Although Lady Macbeth may seem masculine towards the commencement of the drama, her descent into insanity causes her to behave more ladylike than she did at the beginning of the play: a direct assertion of Shakespeare’s view that all women should act feminine. When she first acquires the explanatory note from Macbeth, Lady Macbeth immediately forms malicious thoughts in her mind. “Your hand, your tongue”, she explicates to Macbeth, “Look like th’ innocent/flower,/But be the serpent under’t” (1.6.76-78). During this scene, Lady Macbeth’s bloodthirsty nature is revealed. However, over the course of the play, the image of her alters significantly. During her sleepwalk, Lady Macbeth lives through the night of the murder, divulging her true thoughts to the audience. “Here’s the smell of the blood still” she cries fretfully, “All/the perfumes of Arabia will not sweeten this little/hand” (5.1.53-55). By inducing her husband into committing homicide, Shakespeare intentionally creates a foil between Macbeth and his wife, differentiating their natures. Lady Macbeth, a woman, is delicate and succumbs to her sentiments, while Macbeth, a man, is able to push aside his feelings and be audacious: the very opposite of his wife. Even Lady Macbeth, a woman who seemed to have so many manly characteristics, evolves to follow the playwright’s view. Lady Macbeth’s plummet to lunacy fosters her more emotional self, exposing Shakespeare’s true belief that all females are far less plucky and potent than their male relatives.

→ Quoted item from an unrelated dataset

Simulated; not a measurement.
{"material": "amorphous Si₃N₄ on Ge", "family": "amorphous insulators on silicon, germanium and other cubic channels", "design": {"channel": "Ge", "host": "Si", "guest": null, "share": 0.3, "nitrogen": 1}, "what": "one periodic stack of amorphous Si₃N₄ and Ge(001), with two interfaces", "formula": "Ge88N108Si73", "method": "A stack is periodic, with two abrupt interfaces on Ge(001), and has no native oxide, interlayer, hydrogen or fixed charge. The insulator has just enough extra anions to take the electrons of the faces' cut bonds. The insulator was melted and quenched between the faces by the learned potential PET-MAD, with every mass set to 25 u, under restraints that keep the channel whole, its back bonds free of anions, the anions apart and the film unpolarised. Then r²SCAN relaxed it for up to about eight steps at one k-point, with the channel's inner planes held, and lined up the two sides by the potentials at their atoms. The insulator's edges are medians over 4 cells of the glass alone, which PET-MAD quenched and r²SCAN relaxed. They are from PBE0 with 1/ε∞ of exact exchange, in one snapshot of PET-MAD's zero-point and 300 K vibrations. The channel's edges are HSE06's at r²SCAN's lattice, with the valence edge raised as spin–orbit coupling raises r²SCAN's. The code is our DFT code, but for the channel's lattice and spin–orbit shift and the glass's ε∞, which are VASP's.", "check_against_measurements": {"summary": "This method failed its check, against internal photoemission from one group on 12 channels and photoemission from seven groups on silicon. Between channels, a change in the insulator's conduction edge over the channel's valence edge was 0.68 eV off (root mean square), where 0.5 was allowed and predicting no change gives 0.70. A change of insulator was 0.69 eV off for electrons, against 0.64, and 0.87 for holes, against 0.92. Without silica, both were about twice as far off as predicting no change. Against internal photoemission, the conduction edges of insulators other than silica lay 0.5 eV too low on silicon, on average, and 0.5 eV too high on germanium. Barriers for holes were 0.7 eV too high on average, and Al₂O₃'s and HfO₂'s on silicon 0.9 to 2.3 eV too high. Nine of the alloy channels weren't compared, SiGe among them. The channel's gap, which the barrier for electrons subtracts, is unchecked, as are the density, the permittivity and the bonds.", "properties": {}}, "caveats": ["The potential feels no long-range field, and it sets where the ions near the interface end up, and so the interface's dipole. Melting eight pairs again in r²SCAN moved their mean barriers by up to 0.7 eV, and the standard errors leave that out.", "A stack has a gap if r²SCAN gives it over 0.3 eV at its one k-point. The others are averaged in, and the mean is unsound if they are the majority.", "By our own rule, a cell is partly crystallised if its cations' strongest Bragg peak is over half a perfect crystal's. Glassy ones have 0.15 to 0.4 of it, and some lie between.", "The hybrid's gaps of these glasses can miss those of real films by about 2 eV either way. Silica's is 9.9 eV against a measured 8.9 (Afanas'ev and Stesmans, 2000)."], "this_stack": {"electron_barrier_ev": null, "hole_barrier_ev": null, "r2scan_gap_at_one_k_point_ev": 0.128}, "mean_of_all_stacks": {"electron_barrier_ev": null, "hole_barrier_ev": null, "percent_with_a_gap": 10.0}, "partly_crystallised": false, "strongest_bragg_peak_of_the_cations": 0.149, "mean_atom_of_the_channel_faces": {"bonds_to_insulator_anions": 2.0, "bonds_to_insulator_cations": 0.5, "bonds_along_the_face": 0.125, "share_with_under_four_bonds": 0.0}, "largest_force_left_ev_angstrom": 0.067, "quench_ps": 13.8, "structure_from_learned_potential": {"lattice_angstrom": [[11.361, 0.0, 0.0], [0.0, 11.361, 0.0], [0.0, 0.0, 32.502]], "sites_fractional": [["Ge", 0.0124, 0.0145, 0.4361], ["Ge", 0.2246, 0.2412, 0.4326], ["Ge", 0.0214, 0.555, 0.4328], ["Ge", 0.2584, 0.6978, 0.465], ["Ge", 0.5179, 0.0883, 0.4626], ["Ge", 0.7437, 0.2662, 0.4371], ["Ge", 0.4945, 0.5078, 0.4302], ["Ge", 0.7315, 0.6976, 0.4379], ["Ge", 0.1265, 0.3953, 0.3919], ["Ge", 0.3795, 0.1261, 0.3974], ["Ge", 0.143, 0.8631, 0.4018], ["Ge", 0.3545, 0.6419, 0.3952], ["Ge", 0.6191, 0.3765, 0.3892], ["Ge", 0.8815, 0.1399, 0.3938], ["Ge", 0.618, 0.8668, 0.4063], ["Ge", 0.8725, 0.6291, 0.388], ["Ge", 0.0053, 0.2603, 0.3494], ["Ge", 0.2476, 0.9965, 0.3523], ["Ge", 0.0072, 0.7633, 0.3508], ["Ge", 0.2565, 0.5046, 0.3483], ["Ge", 0.4951, 0.2471, 0.3492], ["Ge", 0.7468, 0.0017, 0.3552], ["Ge", 0.4981, 0.7535, 0.3531], ["Ge", 0.7495, 0.4972, 0.3477], ["Ge", 0.125, 0.125, 0.3058], ["Ge", 0.375, 0.375, 0.3058], ["Ge", 0.125, 0.625, 0.3058], ["Ge", 0.375, 0.875, 0.3058], ["Ge", 0.625, 0.125, 0.3058], ["Ge", 0.875, 0.375, 0.3058], ["Ge", 0.625, 0.625, 0.3058], ["Ge", 0.875, 0.875, 0.3058], ["Ge", 0.0, 0.0, 0.2622], ["Ge", 0.25, 0.25, 0.2622], ["Ge", 0.0, 0.5, 0.2622], ["Ge", 0.25, 0.75, 0.2622], ["Ge", 0.5, 0.0, 0.2622], ["Ge", 0.75, 0.25, 0.2622], ["Ge", 0.5, 0.5, 0.2622], ["Ge", 0.75, 0.75, 0.2622], ["Ge", 0.125, 0.375, 0.2185], ["Ge", 0.375, 0.125, 0.2185], ["Ge", 0.125, 0.875, 0.2185], ["Ge", 0.375, 0.625, 0.2185], ["Ge", 0.625, 0.375, 0.2185], ["Ge", 0.875, 0.125, 0.2185], ["Ge", 0.625, 0.875, 0.2185], ["Ge", 0.875, 0.625, 0.2185], ["Ge", 0.0, 0.25, 0.1748], ["Ge", 0.25, 0.0, 0.1748], ["Ge", 0.0, 0.75, 0.1748], ["Ge", 0.25, 0.5, 0.1748], ["Ge", 0.5, 0.25, 0.1748], ["Ge", 0.75, 0.0, 0.1748], ["Ge", 0.5, 0.75, 0.1748], ["Ge", 0.75, 0.5, 0.1748], ["Ge", 0.125, 0.125, 0.1311], ["Ge", 0.375, 0.375, 0.1311], ["Ge", 0.125, 0.625, 0.1311], ["Ge", 0.375, 0.875, 0.1311], ["Ge", 0.625, 0.125, 0.1311], ["Ge", 0.875, 0.375, 0.1311], ["Ge", 0.625, 0.625, 0.1311], ["Ge", 0.875, 0.875, 0.1311], ["Ge", 0.9951, 0.9971, 0.0873], ["Ge", 0.2535, 0.2497, 0.0839], ["Ge", 0.0114, 0.4922, 0.0842], ["Ge", 0.2425, 0.7642, 0.089], ["Ge", 0.4948, 0.0004, 0.085], ["Ge", 0.7521, 0.2471, 0.0866], ["Ge", 0.5035, 0.4987, 0.0909], ["Ge", 0.758, 0.7478, 0.0825], ["Ge", 0.138, 0.3727, 0.0343], ["Ge", 0.3642, 0.119, 0.035], ["Ge", 0.1126, 0.8725, 0.0411], ["Ge", 0.3838, 0.6402, 0.0552], ["Ge", 0.6237, 0.3759, 0.0468], ["Ge", 0.8688, 0.1139, 0.041], ["Ge", 0.6123, 0.8699, 0.0416], ["Ge", 0.8947, 0.6103, 0.0362], ["Ge", 0.0205, 0.205, 0.9965], ["Ge", 0.1789, 0.0436, 0.9994], ["Ge", 0.0548, 0.7054, 0.9907], ["Ge", 0.2844, 0.5303, 0.0026], ["Ge", 0.5113, 0.2489, 0.9991], ["Ge", 0.7036, 0.0254, 0.996], ["Ge", 0.5229, 0.6699, 0.9954], ["Ge", 0.7549, 0.4811, 0.9981], ["N", 0.112, 0.517, 0.793], ["N", 0.1816, 0.3135, 0.5991], ["Si", 0.3835, 0.4208, 0.656], ["N", 0.1075, 0.9596, 0.67], ["N", 0.346, 0.8395, 0.8161], ["Si", 0.2305, 0.4517, 0.5851], ["Si", 0.6716, 0.2993, 0.772], ["Si", 0.8361, 0.978, 0.8342], ["Si", 0.3518, 0.1289, 0.6432], ["N", 0.5992, 0.5489, 0.909], ["N", 0.8509, 0.8356, 0.6503], ["N", 0.7506, 0.3734, 0.4837], ["Si", 0.5908, 0.943, 0.8462], ["N", 0.2381, 0.7886, 0.6212], ["N", 0.925, 0.9729, 0.9232], ["N", 0.521, 0.3379, 0.7651], ["N", 0.8594, 0.5623, 0.694], ["N", 0.1762, 0.9876, 0.9459], ["N", 0.0157, 0.7806, 0.7137], ["Si", 0.0533, 0.3089, 0.6303], ["N", 0.8506, 0.9934, 0.7002], ["N", 0.1278, 0.0049, 0.8068], ["N", 0.3974, 0.4809, 0.8901], ["Si", 0.2155, 0.9988, 0.7068], ["Si", 0.3161, 0.9658, 0.9246], ["Si", 0.6205, 0.4447, 0.4946], ["N", 0.5806, 0.8678, 0.7979], ["Si", 0.4037, 0.1215, 0.8377], ["Si", 0.2011, 0.7045, 0.925], ["N", 0.8941, 0.9551, 0.4749], ["N", 0.4795, 0.0066, 0.529], ["N", 0.2548, 0.529, 0.484], ["Si", 0.3341, 0.6788, 0.6295], ["Si", 0.8878, 0.696, 0.7208], ["N", 0.3145, 0.0513, 0.8762], ["N", 0.2107, 0.3838, 0.7417], ["N", 0.6891, 0.7017, 0.5923], ["Si", 0.0657, 0.2857, 0.8567], ["Si", 0.8088, 0.2395, 0.8572], ["N", 0.9537, 0.6093, 0.8513], ["N", 0.5453, 0.7656, 0.5289], ["Si", 0.3898, 0.8052, 0.8683], ["Si", 0.8357, 0.8469, 0.5095], ["N", 0.7273, 0.9402, 0.8655], ["Si", 0.5949, 0.2175, 0.8536], ["N", 0.5385, 0.922, 0.4537], ["N", 0.3354, 0.2698, 0.6703], ["N", 0.0841, 0.2781, 0.681], ["Si", 0.2184, 0.2703, 0.7066], ["Si", 0.6413, 0.5796, 0.7914], ["N", 0.4464, 0.6407, 0.594], ["N", 0.9096, 0.617, 0.7652], ["N", 0.7057, 0.4648, 0.7572], ["N", 0.3469, 0.0859, 0.7927], ["Si", 0.8338, 0.0704, 0.7455], ["N", 0.0956, 0.7526, 0.795], ["Si", 0.5583, 0.9003, 0.5056], ["N", 0.7076, 0.9406, 0.5148], ["N", 0.9133, 0.8455, 0.8386], ["Si", 0.0621, 0.9053, 0.923], ["Si", 0.7704, 0.9862, 0.5629], ["Si", 0.0991, 0.1309, 0.7739], ["Si", 0.9607, 0.1729, 0.5535], ["N", 0.7789, 0.3795, 0.9534], ["N", 0.2444, 0.2907, 0.4892], ["Si", 0.7458, 0.8885, 0.6867], ["N", 0.6191, 0.3566, 0.6886], ["N", 0.9924, 0.4774, 0.4809], ["N", 0.1136, 0.9097, 0.8733], ["N", 0.7316, 0.6939, 0.8114], ["Si", 0.7263, 0.2514, 0.6905], ["N", 0.1389, 0.4087, 0.8695], ["N", 0.6854, 0.9478, 0.9463], ["N", 0.795, 0.9713, 0.7835], ["N", 0.6942, 0.232, 0.8934], ["N", 0.8842, 0.1088, 0.8541], ["Si", 0.8576, 0.4931, 0.7419], ["Si", 0.914, 0.3684, 0.9275], ["N", 0.0912, 0.6699, 0.4688], ["N", 0.0004, 0.1861, 0.6044], ["N", 0.7749, 0.7148, 0.4946], ["Si", 0.2468, 0.514, 0.7692], ["N", 0.1056, 0.1185, 0.5399], ["N", 0.4291, 0.5356, 0.976], ["N", 0.5076, 0.8871, 0.8839], ["Si", 0.4108, 0.6462, 0.7194], ["N", 0.8935, 0.6347, 0.5997], ["N", 0.4552, 0.2722, 0.8441], ["Si", 0.4838, 0.4664, 0.9338], ["Si", 0.1713, 0.0441, 0.8608], ["N", 0.9875, 0.4937, 0.9323], ["N", 0.2009, 0.6423, 0.975], ["N", 0.4358, 0.5003, 0.7011], ["N", 0.859, 0.4778, 0.5509], ["Si", 0.0516, 0.5312, 0.8879], ["N", 0.5456, 0.7563, 0.9483], ["Si", 0.8301, 0.7667, 0.6033], ["N", 0.9538, 0.2217, 0.9437], ["N", 0.4782, 0.4084, 0.4788], ["Si", 0.5439, 0.7496, 0.5834], ["Si", 0.0588, 0.866, 0.8272], ["Si", 0.1502, 0.1656, 0.5867], ["N", 0.7076, 0.262, 0.8193], ["N", 0.5486, 0.0822, 0.8422], ["N", 0.4797, 0.1077, 0.6178], ["N", 0.6119, 0.5225, 0.5431], ["N", 0.4615, 0.6869, 0.8473], ["Si", 0.4661, 0.88, 0.6614], ["N", 0.3022, 0.8102, 0.9102], ["Si", 0.5507, 0.4294, 0.7249], ["N", 0.1983, 0.133, 0.7308], ["N", 0.1861, 0.6101, 0.8847], ["N", 0.6597, 0.0067, 0.5937], ["Si", 0.537, 0.9028, 0.9365], ["Si", 0.2183, 0.9273, 0.634], ["N", 0.1046, 0.143, 0.4539], ["N", 0.5288, 0.3293, 0.9484], ["Si", 0.5105, 0.5612, 0.867], ["Si", 0.6377, 0.6599, 0.5121], ["Si", 0.0859, 0.3807, 0.7746], ["Si", 0.7177, 0.8277, 0.7784], ["Si", 0.6709, 0.2749, 0.9427], ["Si", 0.4745, 0.501, 0.5766], ["N", 0.7366, 0.4556, 0.6232], ["N", 0.0968, 0.2569, 0.8048], ["N", 0.2839, 0.5201, 0.6318], ["N", 0.7774, 0.7404, 0.9042], ["N", 0.4971, 0.405, 0.6183], ["Si", 0.3351, 0.4119, 0.5008], ["N", 0.1148, 0.5271, 0.5576], ["N", 0.5709, 0.4902, 0.8258], ["N", 0.9753, 0.2797, 0.5164], ["N", 0.6474, 0.171, 0.9818], ["Si", 0.6185, 0.0747, 0.6379], ["N", 0.2406, 0.0722, 0.6118], ["N", 0.7542, 0.7842, 0.7274], ["Si", 0.8607, 0.4579, 0.6557], ["Si", 0.4591, 0.3901, 0.8114], ["N", 0.233, 0.8934, 0.7432], ["Si", 0.978, 0.5243, 0.5817], ["N", 0.9666, 0.1432, 0.7464], ["N", 0.2649, 0.6462, 0.7408], ["Si", 0.6287, 0.3576, 0.6362], ["N", 0.5117, 0.6571, 0.7618], ["N", 0.6067, 0.9508, 0.6745], ["N", 0.6836, 0.1326, 0.4628], ["Si", 0.888, 0.4004, 0.5073], ["Si", 0.2663, 0.4899, 0.8639], ["N", 0.8639, 0.8647, 0.5631], ["Si", 0.2867, 0.9557, 0.7894], ["N", 0.833, 0.1062, 0.5403], ["Si", 0.9591, 0.1165, 0.9039], ["Si", 0.7842, 0.0568, 0.4914], ["Si", 0.664, 0.668, 0.9324], ["N", 0.9197, 0.3275, 0.8729], ["Si", 0.8387, 0.7127, 0.854], ["Si", 0.1535, 0.7636, 0.7457], ["N", 0.9527, 0.3794, 0.7508], ["Si", 0.7856, 0.8989, 0.9123], ["N", 0.6852, 0.2049, 0.6428], ["N", 0.4222, 0.7375, 0.676], ["N", 0.3544, 0.4376, 0.5529], ["N", 0.3299, 0.4724, 0.8116], ["Si", 0.1115, 0.2166, 0.5002], ["Si", 0.7588, 0.5564, 0.5834], ["Si", 0.9649, 0.2706, 0.7138], ["N", 0.6798, 0.6176, 0.983], ["N", 0.4294, 0.9858, 0.9566], ["N", 0.8551, 0.3211, 0.6824], ["N", 0.6177, 0.5856, 0.4641], ["N", 0.4806, 0.8706, 0.6068], ["Si", 0.0143, 0.6242, 0.8029], ["N", 0.3416, 0.9887, 0.6722], ["N", 0.06, 0.7638, 0.9372], ["Si", 0.9706, 0.8989, 0.6817], ["N", 0.7278, 0.1897, 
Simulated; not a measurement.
{"reaction": "MoCl4 + SiHCl3 → Mo(SiCl3)Cl3 + HCl", "what": "Silylation in the gas: the SiCl3 of SiHCl3 takes the place of Cl on Mo, and that leaves with its H.", "about": "One reaction of two uncharged molecules in the gas. The first is a precursor for atomic layer or chemical vapour deposition, a fragment of one or the product of its earlier exchanges, and the other a co-reactant, etchant, by-product or radical that it may meet. Such reactions run where doses overlap, and are only analogues of those on a surface. The reaction was listed by rule, so the same pair may react faster in another way, and its molecules may never have been made. Each is taken as a monomer, though some, such as BH3 and many of Al's, dimerise. Formulas show which atoms are joined, and no multiple bonds.", "method": {"program": "PySCF 2.15.1, in Gaussian basis sets with density fitting. Elements beyond Kr have scalar-relativistic core potentials, and lighter ones no relativity.", "search": "The learned potential OrbMol-v2 searched each molecule's shapes, conformers and spins. It sought the path from random guesses with the bonds half made, and by drawing the free molecules together, and followed each saddle down on both sides. Isomers of one complex are taken to interconvert freely.", "structures": "The lowest few forms of each molecule and the lowest path's saddles were relaxed in ωB97X-D3(BJ), in def2-TZVP with def2-SVP on C and H. So were that path's intermediates, and the reactants' complex and the deepest one where the potential binds them by over 34 kJ/mol, in one whole spin. That functional also gave the harmonic vibrations (by finite differences), the dipoles, the Hirshfeld charges and the Mayer bond orders.", "energies": "Single points on those structures in def2-TZVPD, with no counterpoise correction. ωB97M-V is the main method, and each molecule has the spin that is lowest in it. Open shells are unrestricted, and so is a singlet saddle or d complex where ωB97X-D3(BJ) finds that lower. Those states were tested for stability only in that functional, from which the others start. r²SCAN has no exact exchange, and usually puts barriers too low. Spin–orbit coupling is left out, but for the levels of free O, OH and halogen atoms, which are from separate first-order PBE0 runs in our DFT code.", "CCSD(T)": "On restricted Hartree–Fock orbitals with a frozen core, in def2-TZVPP, plus MP2's change on going to def2-QZVPP. It isn't extrapolated to a complete basis. Transition metals' outer s and p shells, and the d shells of Ga to Br and In to I, are correlated in these valence bases with no counterpoise correction, which overbinds their saddles and complexes (by 9 to 26 kJ/mol, or 16 to 39%, in three tests in MP2).", "thermal_terms": "Ideal gases at 1 bar, of rigid rotors with unscaled harmonic vibrations, each in one conformer. The entropy of modes under about 100 cm⁻¹ is damped by Grimme's formula. All the methods share these terms.", "rates": "Transition-state theory from the free reactants over each saddle, with Eckart's tunnelling. That is in series with their meeting, as hard spheres 5 Å across, and with the products' parting, by detailed balance with such a meeting (or for a single product, with its falling apart at kT/h). They're forward rates, in the limit of high pressure, with any complex in a steady state. An error of 10 kJ/mol changes one eightfold at 300 °C. The shared entropies' error can be tenfold too, and isn't in the spread."}, "known_errors": ["Against measurements on small molecules, ωB97M-V missed three of our five marks. Its reaction enthalpies are off by 7 kJ/mol on average (8%) in 27 cases with no transition metal, which passed, and by 20 (24%) in 14 with one, which missed. Its 16 rates of abstraction are off threefold on average, which passed. Its 12 other rates are off twentyfold, and their changes between like cases by 106%, which missed. The worst are its only two of transition metals: Ti(NMe2)4 with NH3 is ten million times too slow, for no known reason, and Fe(CO)4 with H2, which changes spin, 20,000 times too fast. Its 20 activation energies are off by 7 kJ/mol (42%), which missed. In that order CCSD(T), which lacks that Ti case, is off by 6%, 16%, elevenfold, eightfold and 21%. Four more cases have no calculated rate. Nearly all the rates are of silanes and germanes, and none is of Mo, W, Ru, Rh or Ir, nor of an exchange between centres, a silylation, an addition to an oxo or a transfer of O.", "In 47 random cases with a rate, most of them small, a separate search from other random starts gave one over ten times higher in 1 (2%), by 300,000 times, and over ten times lower in 2."], "molecules": {"MoCl4": {"spin": "triplet", "other_spins_over_it_kJ_mol": {"singlet, as one determinant that mixes spins (⟨S²⟩ is 1.00 in ωB97M-V), so the pure spin's gap can be twice this": {"ωB97M-V": 33.9, "PW6B95-D3(BJ)": 32.3, "PBE0-D3(BJ)": 35.2, "r²SCAN-D4": 42.2}}, "reacting_bonds": ["Mo–Cl 2.22 Å, order 1.12"], "charges_e": ["Mo +0.61"], "dipole_D": 0.01, "symmetry_number": 12}, "SiHCl3": {"spin": "singlet", "reacting_bonds": ["H–Si 1.47 Å, order 0.94"], "dipole_D": 0.83, "symmetry_number": 3}, "Mo(SiCl3)Cl3": {"spin": "triplet", "other_spins_over_it_kJ_mol": {"singlet, as one determinant that mixes spins (⟨S²⟩ is 1.00 in ωB97M-V), so the pure spin's gap can be twice this": {"ωB97M-V": 37.6, "PW6B95-D3(BJ)": 32.5, "PBE0-D3(BJ)": 34.7, "r²SCAN-D4": 36.9}}, "reacting_bonds": ["Mo–Si 2.43 Å, order 1.02"], "charges_e": ["Mo +0.49"], "dipole_D": 1.88, "symmetry_number": 3}, "HCl": {"spin": "singlet", "reacting_bonds": ["H–Cl 1.28 Å, order 0.99"], "dipole_D": 1.26, "symmetry_number": 1}}, "reaction_enthalpy_at_298_K_kJ_mol": {"ωB97M-V": 67.1, "PW6B95-D3(BJ)": 70.2, "PBE0-D3(BJ)": 63.9, "r²SCAN-D4": 77.7, "CCSD(T)": 66.2, "range": "13.8 kJ/mol, 20% of their mean size", "signs": "agree"}, "of_which_zero_point_kJ_mol": -5.9, "reaction_entropy_at_298_K_J_mol_K": -17.0, "ωB97M-V_reaction_free_energy_at_1_bar_kJ_mol": {"100 °C": 74.3, "200 °C": 77.2, "300 °C": 80.0, "400 °C": 83.0}, "paths": [{"whole_spin": "triplet", "tries": 192, "path": "The lowest found. A lower one may exist.", "stages": [{"saddle_between": "the reactants' complex and the products' complex, by descents in DFT", "imaginary_mode_cm-1": "841i", "enthalpy_over_the_free_reactants_at_298_K_kJ_mol": {"ωB97M-V": 159.0, "PW6B95-D3(BJ)": 145.2, "PBE0-D3(BJ)": 132.2, "r²SCAN-D4": 135.0, "range": "26.8 kJ/mol, 19% of their mean size", "signs": "agree"}, "of_which_zero_point_kJ_mol": -6.9, "entropy_at_298_K_J_mol_K": -158.3, "parting": ["Mo–Cl 2.51 Å, order 0.69", "H–Si 1.81 Å, order 0.27"], "forming": ["Mo–Si 2.73 Å, order 0.63", "H–Cl 1.65 Å, order 0.34"], "other_bonds_between_the_two": ["Mo–H 1.84 Å, order 0.30"], "charge_on_the_first_reactants_atoms_e": -0.1, "spin_on_them": 1.97, "structure_Å": "Mo 0.00 0.00 0.00; Cl 1.60 -1.45 0.71; Cl -1.78 -0.92 1.00; Cl 0.36 -0.13 -2.20; Cl -1.45 1.98 -0.48; Cl 0.99 3.83 1.51; Si 1.46 1.86 1.37; H -0.05 1.80 0.37; Cl 3.25 1.70 0.46; Cl 1.42 1.06 3.23"}], "lowest_complexes_found": [{"what": "the reactants' complex", "enthalpy_over_the_free_reactants_at_298_K_kJ_mol": {"ωB97M-V": -13.0, "PW6B95-D3(BJ)": -13.9, "PBE0-D3(BJ)": -12.2, "r²SCAN-D4": -7.2, "range": "6.7 kJ/mol, 58% of their mean size", "signs": "agree"}, "entropy_at_298_K_J_mol_K": -149.6, "parting": ["Mo–Cl 2.24 Å, order 1.08", "H–Si 1.46 Å, order 0.94"], "forming": ["Mo–Si 3.78 Å, order 0.00", "H–Cl 3.07 Å, order 0.00"], "other_bonds_between_the_two": ["Mo–Cl 2.74 Å, order 0.31"], "charge_on_the_first_reactants_atoms_e": -0.12, "spin_on_them": 1.98}]}], "rates": {"°C": [100, 200, 300, 400], "log10_rate_constant_cm3_per_molecule_and_s": {"ωB97M-V": [-36.8, -32.1, -29.0, -26.7], "PW6B95-D3(BJ)": [-34.9, -30.6, -27.7, -25.7], "PBE0-D3(BJ)": [-33.1, -29.2, -26.5, -24.7], "r²SCAN-D4": [-33.5, -29.5, -26.8, -24.9], "range": [3.7, 2.9, 2.5, 2.0]}, "ωB97M-V_log10_chance_per_collision": [-27.2, -22.5, -19.4, -17.3], "ωB97M-V_limited_at_300_°C_by": "a saddle", "ωB97M-V_tunnelling_factor_at_the_highest_saddle": [1.6, 1.3, 1.2, 1.2]}, "run_times": ["search over shapes, conformers and spins, with the learned potential OrbMol-v2, 4 runs (2 to 8 atoms): 10 to 24 s each on 4 vCPUs (AMD EPYC).", "ωB97X-D3(BJ) relaxations and vibrations, and single points in four functionals, in PySCF, 2 runs (5 to 8 atoms): 1,090 to 10,794 s each on 16 vCPUs (AMD EPYC).", "ωB97X-D3(BJ) relaxations and vibrations, and single points in four functionals, in PySCF (5 atoms): 83 s on 8 vCPUs (Intel Xeon).", "ωB97X-D3(BJ) relaxations and vibrations, and single points in four functionals, in PySCF (2 atoms): 8 s on 4 vCPUs (AMD EPYC).", "search for a reaction's path, with the learned potential OrbMol-v2, 2 runs (10 atoms): 269 to 463 s each on 16 vCPUs (AMD EPYC).", "ωB97X-D3(BJ) saddle search and vibrations, and single points in four functionals, in PySCF (10 atoms): 7,908 s on 16 vCPUs (AMD EPYC).", "ωB97X-V saddle search and vibrations, and single points in four functionals, in PySCF (10 atoms): 6,856 s on 32 vCPUs (AMD EPYC).", "ωB97X-D3(BJ) relaxation of a complex, its vibrations, and single points in four functionals, in PySCF (10 atoms): 3,400 s on 16 vCPUs (AMD EPYC).", "CCSD(T) in a triple-zeta basis, and MP2 in that and a quadruple-zeta one, in PySCF (5 atoms): 1,144 s on 16 vCPUs (Intel Xeon).", "CCSD(T) in a triple-zeta basis, and MP2 in that and a quadruple-zeta one, in PySCF, 2 runs (2 to 5 atoms): 4 to 143 s each on 4 vCPUs (AMD EPYC).", "CCSD(T) in a triple-zeta basis, and MP2 in that and a quadruple-zeta one, in PySCF (8 atoms): 8,242 s on 32 vCPUs (Intel Xeon)."]}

The plot of Macbeth intentionally juxtaposes Lady Macduff and Lady Macbeth, using their comparison to illustrate that all women should behave decorously. When Lady Macduff is informed of her husband’s fleeing Scotland, she is taken aback. “Wisdom?” she cried in agony, “To leave his wife, to leave his babes” (4.2.8). Lady Macduff’s outburst of discontent reveals her to be a very histrionic woman who behaves exactly how women Shakespeare thinks they should: dramatic, anxious, and always the damsel in distress. Not only does Lady Macduff cry out against Ross’ claim that her husband is wise, but she also wishes to protect her child. Contrary to Lady Macduff, Lady Macbeth is a more masculine figure during the commencement of the play, best seen during her desire to kill Duncan. “Come you spirits/That tend on mortal thoughts,” shouted Lady Macbeth, “unsex me here” (1.5.47-48). In comparison to the malevolence of Lady Macbeth, Lady Macduff is an angel. Clearly, the playwright emphasizes the essential difference to reveal that females should behave like the latter. Both Lady Macbeth’s and Macduff’s behaviors are a reflection of their personalities, foiled against each other in order to strengthen Shakespeare’s views that women should be dependent on men.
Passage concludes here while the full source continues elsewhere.